Smaller jurisdictions that could not afford costly lawsuits or large damage awards would be particularly wary of adopting such laws, according to local government lawyers.

The decision Tuesday in a California case exposes state and local governments -- already buffeted by soaring liability insurance premiums -- to potentially large judgments if courts determine that land use regulations amount to "a taking" without just compensation.

John Delaney, a land use lawyer in Maryland, and other analysts said that protracted delays and inaction by local governments in approving development plans could also be seen by the courts as tantamount to a temporary "taking" and thus be covered by the Supreme Court ruling.

In Montgomery County, for example, a local ordinance allows the county to block development plans if adequate public facilities such as roads, schools and sewer lines are not in place.

In the absence of a court test, it is unclear whether the Supreme Court decision would require the county to compensate developers for such a delay, said planners, zoning lawyers and others knowledgeable about the process.

While many developers were elated by the ruling, the court's failure to spell out what constitutes "a taking" makes it unlikely, in the short term at least, that the balance of power between property owners and Washington area jurisdictions will be significantly altered, experts said.

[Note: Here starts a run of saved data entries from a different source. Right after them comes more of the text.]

Calculated properties

Calculations on RuMg6S6O2 (I4/mmm) with r2SCAN yield a direction-averaged hole mass m_h (harmonic mean) of 2.448 m₀.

When Sc2Ni2Rh4P (I4/mmm) is calculated with r2SCAN, the optical dielectric constant (real part, 633 nm) is -1.9 and the dielectric loss factor ε″ at 633 nm wavelength is 29. We ran r2SCAN on AlTi<sub>3</sub>B<sub>4</sub> (Pmmm, No. 47) and found that its optical dielectric constant (real part, 633 nm) is 2.7 and its dielectric loss factor ε″ at 633 nm wavelength is 21. We ran r2SCAN on Ca2NiRuSn4 (Amm2) and found that its optical dielectric constant (real part, 633 nm) is 4.0 and its dielectric loss factor ε″ at 633 nm wavelength is 15. When AlGa<sub>3</sub>Au<sub>4</sub>La<sub>2</sub> (P-4m2, No. 115) is calculated with r2SCAN, the optical dielectric constant (real part, 633 nm) is -2.6 and the dielectric loss factor ε″ at 633 nm wavelength is 18.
Calculated properties

Crystal & Space group & Case & Method & Result & expt. \\
\hline
Ti3SnO8 & #115 & temperature: 300 & r2SCAN+U & lattice thermal conductivity along c at 300 K by the Boltzmann equation in r2SCAN+U 5.10 W/(m K) & - \\
PbTeO3 & #14 & - & r2SCAN & density 6.87 g/cm³; energy above competing phases 36 meV/atom; cohesive energy 3.90 eV/atom & PbTeO3 (tetragonal): density 7.54 g/cm³ (calculated from X-ray cell) \\
Pd6O3BrCl5 & #119 & - & r2SCAN & density 5.18 g/cm³; energy above competing phases 30 meV/atom; cohesive energy 3.31 eV/atom & - \\
Ca2BeN2 & #139 & - & r2SCAN & formation energy -1.16 eV/atom & - \\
Simulation summary

* WNbGeSi3 (Cm): r2SCAN+SOC electronic DOS in a window of about ±0.2 eV centered on the Fermi energy 0.243 states/eV per atom
* fluorite-type PtIn2, strained +4.5% in shear between [110] and [001]: LDA (VWN) electronic DOS in a window of about ±0.2 eV centered on the Fermi energy 0.389 states/eV per atom, average Fermi velocity 10.97 10⁵ m/s
* B2 ruthenium monosilicide: HSE06 electronic DOS in a window of about ±0.2 eV centered on the Fermi energy 0.128 states/eV per atom
* Ti2V3CN4 (P-6m2): r2SCAN electronic DOS in a window of about ±0.2 eV centered on the Fermi energy 0.361 states/eV per atom, spin polarization P close to the Fermi level 44.31 %, GH 175.2 GPa, isotropic Young's modulus in the Voigt–Reuss–Hill (VRH) scheme 440.1 GPa, elastic stiffness constant C11 561.5 GPa, elastic stiffness constant C12 178.0 GPa
* TaNb2C2 (Immm): PBEsol electronic DOS in a window of about ±0.2 eV centered on the Fermi energy 0.360 states/eV per atom, GH 144.8 GPa, isotropic Young's modulus in the Voigt–Reuss–Hill (VRH) scheme 363.8 GPa, intraband plasma frequency ωp (isotropic average) 4.499 eV, directionally averaged resistivity–mean free path product 13.94 10⁻¹⁶ Ω m², polycrystalline Poisson's ratio ν (Hill average) 0.257
* AuPd2Sn2Sb (R-3m): r2SCAN (remark: doubtful) electronic DOS in a window of about ±0.2 eV centered on the Fermi energy 0.411 states/eV per atom
* Ru4SnN2O (P-6m2): OFR2 electronic DOS in a window of about ±0.2 eV centered on the Fermi energy 0.950 states/eV per atom
* CuZn3Te4 (P-43m), +2% biaxial strain in the (110) plane: PBEsol+D3(BJ) (remark: doubtful: the k-mesh, or the interpolation on it, may be too coarse) electronic DOS in a window of about ±0.2 eV centered on the Fermi energy 0.489 states/eV per atom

Compound  Symmetry  System  Theory  Result
ZrAg₂Sr₂S₅  C2/m  -  r²SCAN  lattice parameter along the a axis 13.02 Å; length of lattice vector b 3.895 Å; c-axis lattice parameter 10.29 Å
Pt₇Sb  Fm3̄m  V_Pt⁰ (next to 12 Pt), 32 atoms per supercell  GGA-PBEsol  D(E) averaged from about 0.4 eV below to about 0.4 eV above EF 0.981 states/eV per atom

Simulation summary

alpha-OSn | GGA-PBEsol (remark: doubtful: it includes the strain energy of another functional's geometry) | energy of formation: -1.3 eV per atom [experimental value: formation enthalpy -286.2 kJ/mol (298 K)]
First-principles data

When Sr2Al2GeO7 in P21 is calculated with r2SCAN meta-GGA, the average atomic basin volume of strontium from Bader analysis is 17.1 Å3, the average atomic basin volume of aluminum from Bader analysis is 3.5 Å3, the average atomic basin volume of germanium from Bader analysis is 8.0 Å3 and the average atomic basin volume of oxygen from Bader analysis is 16.9 Å3.

When Ta₂Rh₂InSb in #122 is calculated with r2SCAN meta-GGA, the average atomic basin volume of tantalum from Bader analysis is 16.2 Å3, the average atomic basin volume of rhodium from Bader analysis is 21.1 Å3, the average atomic basin volume of indium from Bader analysis is 19.6 Å3 and the average atomic basin volume of antimony from Bader analysis is 22.3 Å3.

When Pd9CuGa2 in P4/mmm is calculated with r2SCAN meta-GGA, the average atomic basin volume of palladium from Bader analysis is 15.4 Å3, the average atomic basin volume of copper from Bader analysis is 11.3 Å3 and the average atomic basin volume of gallium from Bader analysis is 11.8 Å3.

When Cs₃Pb₂F₇ in #139 is calculated with r2SCAN meta-GGA, the average atomic basin volume of cesium from Bader analysis is 37.8 Å3, the average atomic basin volume of lead from Bader analysis is 20.7 Å3 and the average atomic basin volume of fluorine from Bader analysis is 18.1 Å3.

We ran r2SCAN meta-GGA on Ba3BiO6 in R-3 and found that its average atomic basin volume of barium from Bader analysis is 24.8 Å3, its average atomic basin volume of bismuth from Bader analysis is 12.4 Å3 and its average atomic basin volume of oxygen from Bader analysis is 16.3 Å3.

We ran r2SCAN+rVV10 on CdGe3Br8 in R-3m and found that its average atomic basin volume of cadmium from Bader analysis is 16.9 Å3, its average atomic basin volume of germanium from Bader analysis is 17.5 Å3 and its average atomic basin volume of bromine from Bader analysis is 34.9 Å3.

We ran r2SCAN+rVV10 on Rb₄CuAgP₂ in #12 and found that its average atomic basin volume of rubidium from Bader analysis is 28.1 Å3, its average atomic basin volume of copper from Bader analysis is 22.8 Å3, its average atomic basin volume of silver from Bader analysis is 28.6 Å3 and its average atomic basin volume of phosphorus from Bader analysis is 35.5 Å3.

We ran r2SCAN meta-GGA on Ca₂LaGe₄ in #71 and found that its average atomic basin volume of calcium from Bader analysis is 14.9 Å3, its average atomic basin volume of lanthanum from Bader analysis is 24.3 Å3 and its average atomic basin volume of germanium from Bader analysis is 28.8 Å3.

We ran r2SCAN meta-GGA on Sc₂WMn₃ in #12 and found that its average atomic basin volume of scandium from Bader analysis is 11.6 Å3, its average atomic basin volume of tungsten from Bader analysis is 24.8 Å3 and its average atomic basin volume of manganese from Bader analysis is 17.5 Å3.

When LaRu2As2 in I4/mmm is calculated with r2SCAN meta-GGA, the average atomic basin volume of lanthanum from Bader analysis is 22.0 Å3, the average atomic basin volume of ruthenium from Bader analysis is 17.7 Å3 and the average atomic basin volume of arsenic from Bader analysis is 19.0 Å3.

We ran r2SCAN meta-GGA on Ti3Ru4Ga in Pmmm and found that its average atomic basin volume of titanium from Bader analysis is 9.0 Å3, its average atomic basin volume of ruthenium from Bader analysis is 18.6 Å3 and its average atomic basin volume of gallium from Bader analysis is 11.9 Å3.

We ran r2SCAN meta-GGA on Sc₂CuAu₂ZnAl₂ in #115 and found that its average atomic basin volume of scandium from Bader analysis is 10.4 Å3, its average atomic basin volume of copper from Bader analysis is 17.1 Å3, its average atomic basin volume of gold from Bader analysis is 27.2 Å3, its average atomic basin volume of zinc from Bader analysis is 17.7 Å3 and its average atomic basin volume of aluminum from Bader analysis is 10.8 Å3.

VHg₅Ag₂ (space group I4/mmm) | GGA-PBEsol | average volume per atom: 19 Å³ per atom
germanium selenide (GeSe) (space group Pm3̄m) | r²SCAN | average volume per atom: 21 Å³ per atom [measured: GeSe (Pnma): volume 22.57 Å³/atom (diffraction)]
Y₃PtZn₂ (space group P3̄m1) | GGA-PBEsol | average volume per atom: 21 Å³ per atom
LuPd₃Au (space group P1̄) | PET-OMAD-S (machine-learned potential) | average volume per atom: 17 Å³ per atom
CuZnScSe3 (space group Cm) | GGA-PBEsol | average volume per atom: 23 Å³ per atom
KBaP (space group F4̄3m) | HSE | average volume per atom: 37 Å³ per atom
TiCuAg3Al (space group Amm2) | GGA-PBEsol | average volume per atom: 15 Å³ per atom
Lu₈O₈H₇F (space group R3m), pressurized to 5 GPa | GGA-PBEsol | average volume per atom: 11 Å³ per atom
InAl₃As₃P (space group Amm2) | GGA-PBEsol | average volume per atom: 23 Å³ per atom
RhCo₄Ga₅ (space group P4/mmm), under uniaxial strain of -1% in the [001] direction | SevenNet-l3i5 (machine-learned potential) | average volume per atom: 12 Å³ per atom
Y₂Ni₃RhB₄C₂ (space group C222) | MACE-MPA-0 (machine-learned potential) | average volume per atom: 11 Å³ per atom
La₂IrGe (space group P2₁/m) | SevenNet-0 (machine-learned potential) (remark: doubtful: it relaxed to a cell whose proportions differ from the given one's by over 8%) | average volume per atom: 26 Å³ per atom
Ni₂Cu₄Al (space group R3m), -2.4% equibiaxial strain in (0001) | GGA-PBEsol | average volume per atom: 11 Å³ per atom
VRuFeIn (space group F4̄3m) | r²SCAN (remark: doubtful: a missing or small moment may come from starting with too little spin, or none) | average volume per atom: 14 Å³ per atom
CuBGe₄N₄ (space group P4̄3m) | HSE (remark: doubtful: two programs disagree under PBEsol) | average volume per atom: 27 Å³ per atom
Hf4TiMo (space group Amm2) | PET-MAD-S 1.6 (machine-learned potential) | average volume per atom: 20 Å³ per atom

Calculated properties

[DFT (PBE)] Sc₅Co₄Si₆ (space group Immm, orthorhombic): magnetic moment per atom = 0.00 μ_B/atom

"The Supreme Court just kind of dropped a bomb with this decision," said one local county lawyer who asked not to be identified. "But it takes years for this stuff to get sorted out, with everybody litigating a different set of facts."

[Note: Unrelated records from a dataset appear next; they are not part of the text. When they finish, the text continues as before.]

First-principles data

otherwise H-covered Si(001)-2×1 at ε∥ = −3.0%, reaction Cl* + H* → HCl(g) (recombinative desorption) with one atom from each of two neighbouring top atoms that aren't dimerised (SiH-Cl and SiH-H), 2.22 nm² surface cell by transition-state theory on r2SCAN+rVV10 (remark: this method missed its lab check on barriers; a lower path may exist) → log10 of the rate constant of crossing the barrier in s⁻¹ (400 °C) -1.8, log10 of the rate constant of crossing the barrier in s⁻¹ (600 °C) 1.6, log10 of the rate constant of crossing the barrier in s⁻¹ (800 °C) 3.7, log10 of the rate constant of crossing the barrier in s⁻¹ (1000 °C) 5.2
monoclinic (P21/c) Hf$_{0.5}$Zr$_{0.5}$O$_{2}$ with Al on 6.25% and Ga on 6.25% of cation sites and compensating vacancies on 3.12% of O sites, σ = 0, single SQS configuration, Hf$_{14}$Zr$_{14}$Al$_{2}$Ga$_{2}$O$_{62}$ by r2SCAN meta-GGA (remark: not checked against measurements) → shortest edge of the pseudocubic cell 5.104 Å, middle edge of the pseudocubic cell 5.148 Å, longest edge of the pseudocubic cell 5.299 Å
amorphous InGaZnO$_{4}$, Ga atom (bonded to 5 O; 3.12 Å from the defect) at interstitial H (charge -1; as a hydroxyl; nearest metals In at 2.6 Å, Zn at 2.6 Å, Ga at 2.7 Å, In at 2.7 Å and In at 2.7 Å) by r2SCAN meta-GGA (remark: not checked against measurements; a learned potential made the glass; metals trap two of the electrons, and in HSE06 such forms are almost never as stable as charge +1; without the cell's charged background, about 0.2 eV higher per unit of positive charge; with the core hole its sign may differ) → initial-state Ga 1s binding-energy shift (relative to its element's mean in the defect-free film) -0.36 eV, initial-state Ga 1s binding-energy shift (relative to the same atom without the defect) 0.17 eV
amorphous In-Ga-O with In:Ga = 1:5, Ga atom (with a share of the trapped electrons; neighbours O at 1.89, 1.91 and 2.02 Å; nearest metal Ga at 2.43 Å; 3.52 Å from the defect) at interstitial H (charge -1; as a hydroxyl; nearest metals Ga at 2.5 Å, In at 2.6 Å, Ga at 2.7 Å, Ga at 3.0 Å and Ga at 3.1 Å) by r2SCAN meta-GGA (remark: a learned potential made the glass; metals trap two of the electrons, and in HSE06 such forms are almost never as stable as charge +1) → gain of s electrons in the atom's sphere (relative to the same atom without the defect) 0.15
gaseous Zr(OiPr)4⁻, doublet, anion of: tetraisopropoxozirconium by ωB97X-D3(BJ) (remark: the ion is at best metastable) → Hirshfeld charge on the Zr atom 0.56 e, least positive Hirshfeld charge on one isopropoxo ligand -0.40 e, most positive Hirshfeld charge on one isopropoxo ligand -0.38 e, Hirshfeld spin population on the Zr atom 0.82, lowest Hirshfeld spin population on one isopropoxo ligand 0.04, highest Hirshfeld spin population on one isopropoxo ligand 0.05
diamond (carbon), interstitial O atom (O$_{i}$), charge q = 0, n$_{def}$ = 1×10²⁰ cm⁻³ by r2SCAN + T-matrix and Boltzmann transport (remark: this method missed its lab check; rough, as an atom is too loosely held to be harmonic) → mean phonon-defect scattering rate from the force-constant change alone (4 THz) 0.11 ns⁻¹, mean phonon-defect scattering rate from the force-constant change alone (6 THz) 1.1 ns⁻¹, mean phonon-defect scattering rate from the force-constant change alone (8 THz) 17 ns⁻¹, mean phonon-defect scattering rate from the force-constant change alone (12 THz) 43 ns⁻¹, mean phonon-defect scattering rate from the force-constant change alone (16 THz) 57 ns⁻¹, mean phonon-defect scattering rate from the force-constant change alone (24 THz) 81 ns⁻¹
bare amorphous Al2O3, surface O atom (bonded to 2 Al, and to Si of the adsorbate; 0.1 Å above the adsorbate-free surface's top heavy atom) beside reacted SiH4 (split into SiH3 (on O) and H (on Al)), coverage 0.90 per nm² by HSE06 ΔSCF on r2SCAN+rVV10 geometries (remark: its lab check passed, but had no case like this; one small patch, and a learned potential made the glass; other products may be lower) → core-level O 1s binding energy (from the vacuum level of the adsorbate-free surface, calibrated to one measured line) 537.92 eV, core-level O 1s binding-energy shift (relative to the substrate's own line) 1.09 eV
gas-phase dissociative ionization e⁻ + EtCHO → CH2CH2CHO⁺ (much stretched) + H + 2 e⁻, parent molecule: propanal by ωB97M-V//ωB97X-D3(BJ) (remark: DFT may falsely share the charge between the ion's pieces) → thermochemical threshold energy at 0 K 12.39 eV
amorphous In-Ga-Zn oxide (In:Ga:Zn = 1:3:2), O atom (bonded to 1 In and 2 Ga at 1.88 to 2.17 Å), defect-free, quenched sample 3 by r2SCAN with semicore states (remark: such values missed their lab check; a learned potential made the glass) → quadrupole coupling C_Q of ¹⁷O 3.16 MHz
Si atom adsorbed on Rh(111) at a CO precoverage of 7.9 nm⁻², surface cell area 1.01 nm² by rev-vdW-DF2 → net Bader charge on the adsorbate 0.89 e, work function change on adsorption -0.38 eV, highest harmonic wavenumber of the adsorbate 334 cm-1
the aqueous cleavage of the Si-C bond of Si(OH)3-CH2SiH3 (a cluster model of SiC or SiCO) by HF, 4 further explicit waters, etchant at 1 mol/L, dissociative path by PBE0-D3(BJ)/SMD//B3LYP-D4 (remark: this method missed its lab check) → Gibbs energy of the reactant complex relative to the separated reactants (25 °C) 13.5 kJ/mol, Gibbs energy of the first transition state relative to the separated reactants (Si-C breaks and 2 H transfers, 25 °C) 152.2 kJ/mol, Gibbs energy of the intermediate relative to the separated reactants (with the bond broken and nothing in its place, 25 °C) 113.5 kJ/mol, Gibbs energy of the second transition state relative to the separated reactants (Si-F forms and 2 H transfers, 25 °C) 140.7 kJ/mol, Gibbs energy of the product complex relative to the separated reactants (25 °C) -73.6 kJ/mol
lanthanum nickel carbide (#38), relaxed using the r2SCAN functional, a the shortest axis and c the longest by LAK → product ρλ of resistivity and mean free path (constant mean free path, along a) 11.7 ×10⁻¹⁶ Ω m², product ρλ of resistivity and mean free path (constant mean free path, along b) 18.7 ×10⁻¹⁶ Ω m², product ρλ of resistivity and mean free path (constant mean free path, along c) 28.9 ×10⁻¹⁶ Ω m², product ρλ of resistivity and mean free path (constant mean free path, from the conductivity's mean over directions) 17.2 ×10⁻¹⁶ Ω m²
gaseous CHCl2Br, name: bromodichloromethane by binary-encounter-Bethe (BEB) theory on Hartree-Fock orbitals with an ωB97M-V threshold (remark: not checked against measurements) → total electron-impact ionization cross section at 100 eV 11.4 Å², total electron-impact ionization cross section at 200 eV 8.82 Å², total electron-impact ionization cross section at 500 eV 5.05 Å², total electron-impact ionization cross section at 1000 eV 3.03 Å²
monoclinic Hf$_{0.5}$Zr$_{0.5}$O$_{2}$ (P21/c) with uncompensated O vacancies on 3.12% of O sites, coherent with the (111) plane of the polar phase at +2% biaxial strain, in its own most stable orientation, one SQS supercell (Hf$_{16}$Zr$_{16}$O$_{62}$) by r2SCAN meta-GGA (remark: not checked against measurements) → shortest edge of the pseudocubic cell 4.962 Å, middle edge of the pseudocubic cell 5.120 Å, longest edge of the pseudocubic cell 5.329 Å
bare Mo(110), Cl atom (bonded to Si) of intact adsorbed Si(nPr)Cl3, coverage 0.89 per nm² by r2SCAN on r2SCAN+rVV10 geometries (remark: at best metastable, as a reacted form is lower; the hole is probably overscreened in this small cell; a charge-transfer final state, so the main line may lie higher) → Bader charge of Cl (with the core hole, counting its charge) -0.10 e, adsorbate's gain of Bader electrons with the core hole (which overstates the charge transfer) 0.67
silicon nitride wet-etch step in which water, aided by H$_{3}$PO$_{4}$, cleaves the Si-N bond of the model cluster Si(NH$_{2}$)$_{2}$(OH)-N(SiH$_{3}$)$_{2}$ in aqueous solution, 3 additional explicit water molecules, 1 M etchant, associative mechanism by ωB97M-V/SMD//B3LYP-D4 (remark: this method missed its lab check; the change with temperature is unreliable; probably overstates the barrier, as another protonated group would leave first; ωB97M-V's Si-N barriers are far below those from measured etch rates) → Gibbs energy barrier at 80 °C (largest rise from the reactants or any minimum reached first) 58.9 kJ/mol, log10 of the Eyring rate per bond in s⁻¹ (80 °C, 1 mol/L of etchant) 4.2, Gibbs energy barrier at 160 °C (largest rise from the reactants or any minimum reached first) 59.7 kJ/mol, log10 of the Eyring rate per bond in s⁻¹ (160 °C, 1 mol/L of etchant) 5.8
copper (#225), random distribution of Al on the Cu sublattice, c = 12.0/100 per lattice site by r2SCAN on PBEsol geometries → rough share of the projected density of states at the Fermi level (on Cu) 95 %, rough share of the projected density of states at the Fermi level (on Al) 5 %
phosphosilicate glass (PSG) with P:Si = 1:8 (Si$_{32}$P$_{4}$O$_{74}$ model), reaction P-O + H2O → P-OH + H-O of one molecule with one P-O bond, at one 1.56 Å bond picked for a low transition state, with the attacked P bonded to 4 O, and the leaving O to 1 P and 1 Si at an angle of 153° to the bond, at the transition state by r2SCAN+rVV10 (remark: the glass is a bond-switching model; other bonds change too; the highest of 2 saddles; the H passes by way of another atom; a higher saddle may lie on the way) → Bader charge of the attacked P 3.77 e, Bader charge of the leaving O -1.54 e, Bader charge of the molecule's O -1.44 e, Bader charge of the transferred H 0.67 e
CH$_{3}$CH$_{2}$CH$_{2}$CH$_{3}$ adsorbed on the Al/Sc-terminated Al$_{3}$Sc(111) surface by optB88-vdW//rev-vdW-DF2 (remark: the same calculation in rev-vdW-DF2 missed its lab check on binding energies) → harmonic free energy of adsorption at 10 Pa (200 °C) 0.64 eV, harmonic free energy of adsorption at 10 Pa (300 °C) 0.87 eV, harmonic free energy of adsorption at 10 Pa (400 °C) 1.09 eV
rutile magnesium fluoride (#136), substitutional S on the F site (S$_{F}$) by r2SCAN meta-GGA → unpaired electrons (charge +4) 1, unpaired electrons (charge +3) 0.0, unpaired electrons (charge +2) 1, unpaired electrons (charge +1) 0.0, unpaired electrons (charge 0) 1, unpaired electrons (charge -1) 0.0
COOH on N-terminated ε-TaN(10-11) by rev-vdW-DF2 → shortest bond from adsorbate O to surface Ta 2.11 Å, shortest bond from adsorbate C to surface Ta 2.22 Å, longest O-C bond length within the adsorbate 1.37 Å, O-H bond length within the adsorbate 0.99 Å
amorphous Si$_{3}$N$_{4}$ with surface densities of 4.3 NH$_{2}$ and 4.3 NH per nm², reaction BuCCH → C6H9* + H* (by C-H scission, opening one of the surface's Si-N bonds; BuCCH = 1-hexyne), 1.16 nm² supercell by HSE06-D3(BJ)//r2SCAN+rVV10 (remark: r2SCAN+rVV10 missed its lab check on barriers; its edge-sharing tetrahedra may be unusually reactive; one patch of a glass that a learned potential made; the slab has a lower form) → activation barrier (from the adsorbed state) 1.54 eV, transition-state energy (relative to the separated reactants) 0.67 eV
the reaction SiH2Cl2* → SiH2Cl* + Cl* on Si-terminated ZrSi2(021) (axes c < a < b) by optB88-vdW//rev-vdW-DF2 (remark: not checked against measurements) → reaction energy (each species adsorbed separately) -1.47 eV
2H-molybdenum disulfide, interstitial As atom (As$_{i}$) by r2SCAN+rVV10 with HSE06 band edges (remark: a lower state may be missing) → transition level above valence band (+2/+1) 0.46 eV, transition level below conduction band (+2/+1) 1.02 eV, transition level above valence band (+1/-1) 0.72 eV, transition level below conduction band (+1/-1) 0.76 eV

Marc Bettius, a well-known Northern Virginia land use lawyer, said, "This isn't going to be some sort of a panacea for developers to blackmail local governments with . . . . But it's a dramatic reaffirmation that property rights still have value."

In Maryland, worried environmentalists combed the decision for clues as to how it would affect the Chesapeake Bay legislation enacted last year. The so-called critical areas legislation imposes tough restrictions on landowners and aims to control residential development along the shores of the bay and its tributaries.

Under the program, in some areas near tidal waters on the bay and such tributaries as the Potomac River, regulations permit just one house per 20 acres -- a limit that landowners have protested adamantly.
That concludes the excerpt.